This application is a continuation of U.S. application Ser. No. 17/843,571, filed Jun. 17, 2022, which claims the benefit of priority to U.S. Provisional Application Ser. No. 63/234,335, filed Aug. 18, 2021, all of which are incorporated herein by reference in their entirety.
This invention was made with U.S. Government support under Agreement No. DE-AC05-76RL01830, awarded by the Pacific Northwest National Laboratory. The U.S. Government has certain rights in the invention.
Various computer architectures, such as the Von Neumann architecture, conventionally use a shared memory for data, a bus for accessing the shared memory, an arithmetic unit, and a program control unit. However, moving data between processors and memory can require significant time and energy, which in turn can constrain performance and capacity of computer systems. In view of these limitations, new computing architectures and devices are desired to advance computing performance beyond the practice of transistor scaling (i.e., Moore's Law).
Some architectures that include or use integrated processor cores include embedded memory, such as can include one or more cache memories. In some examples, a cache can be shared between processors cores, and peripheral interfaces with memory control devices.

- WHAT IS REQUIRED:
List the four things that, according to the text on computer architectures, designs such as the Von Neumann architecture conventionally use.

- COLLECTED MATERIAL:
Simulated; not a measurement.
{"formula": "B4C", "space_group": "R-3m", "property": "relaxed structure and ground state", "method": {"name": "optB86b-vdW", "program": "VASP 6.6.1", "in_general": "The crystal is relaxed with density functional theory in VASP, a plane-wave PAW code, using optB86b-vdW, a nonlocal van der Waals functional, with spin. DFT starts from a learned potential's guess (PET-MAD or PET-OMat) where that lies near the starting structure, and from the starting structure too where the guess goes far. A few collinear magnetic orders are tried wherever a moment survives, and the relaxation keeps the starting symmetry unless such an order lowers it. All this is at 0 K, for perfectly ordered crystals, without zero-point energy, spin–orbit coupling or a Hubbard U. VASP gives the energies, forces and stresses, and our own optimiser moves the atoms and the cell, with the stress corrected for the finite cutoff.", "caveats": ["This is the ideal B₁₂(CCC) structure that was first published. Real boron carbide has mostly B₁₁C icosahedra and C–B–C chains, and a model of that is calculated apart."]}, "values": {"volume_Å3_per_atom": 7.42, "density_g_per_cm3": 2.47, "formation_energy_eV_per_atom": -0.044, "band_gap_eV": 1.54, "least_direct_gap_eV": 1.57, "magnetic_order": "none"}, "structure": {"cell": {"a": 5.642, "c": 12.108}, "sites": [["B", "18h", 0.1081, 0.8919, 0.3859], ["B", "18h", 0.1657, 0.8343, 0.1406], ["C", "3a", 0, 0, 0], ["C", "6c", 0, 0, 0.1102]], "relaxed_in": "optB86b-vdW", "starting_structure": "a calculated one from the Materials Project", "before_relaxation": {"space_group": "R-3m", "cell": {"a": 5.634, "c": 12.077}, "sites": [["B", "18h", 0.108, 0.892, 0.3861], ["B", "18h", 0.1659, 0.8341, 0.1405], ["C", "3a", 0, 0, 0], ["C", "6c", 0, 0, 0.1099]]}}, "notes_on_the_results": {"notes": ["Relaxed B₄C: space group R-3m, 15 atoms in the primitive cell, 7.42 Å³ per atom, 2.47 g/cm³", "Neighbours: B1 has 6 B (1 at 1.71, 3 at 1.79 and 2 at 1.83 Å). B2 has 1 C at 1.66 Å and 5 B (2 at 1.76 and 3 at 1.79 Å). C1 has 2 C at 1.33 Å (180° apart). C2 has 1 C at 1.33 Å and 3 B at 1.66 Å.", "Formation energy: −0.044 eV per atom, from α-rhombohedral B (space group R-3m) and graphite (space group P6_3/mmc).", "Magnetism: no moments survive from a start with parallel spins.", "Band gap (optB86b-vdW): 1.54 eV, indirect, from a point near k = (0.33, 0, 0.29) to a point near k = (0.54, 0, 0.24). At their nearest, the two edges' k-points lie 0.27 Å⁻¹ apart. The least direct gap is 1.57 eV, at the zone-boundary point k = (0.5, 0, 0.5). Here k is in the reciprocal axes of the conventional cell."]}, "run_times": {"this_calculation": ["The learned potential PET-MAD, first guess at the structure, which DFT may not use (15 atoms): 11 s on 4 vCPUs (AMD EPYC).", "VASP, optB86b-vdW single point, 2 runs (15 atoms): 19 s (50 k-points, spin-polarised, light settings) and 28 s (243 k-points) on 32 vCPUs (AMD EPYC).", "The learned potential PET-OMat, finite-difference Hessian to precondition DFT's relaxation (15 atoms): 10 s on 4 vCPUs (AMD EPYC).", "VASP, optB86b-vdW relaxation (15 atoms, 50 k-points, 3 steps): 35 s on 32 vCPUs (AMD EPYC).", "VASP, optB86b-vdW single point with band energies (15 atoms, 80 k-points, bands at 114 k-points): 46 s on 32 vCPUs (AMD EPYC).", "Together these used 70 vCPU-minutes."]}}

- WRITTEN ANSWER:
- a shared memory for data
- a bus for accessing the shared memory
- an arithmetic unit
- a program control unit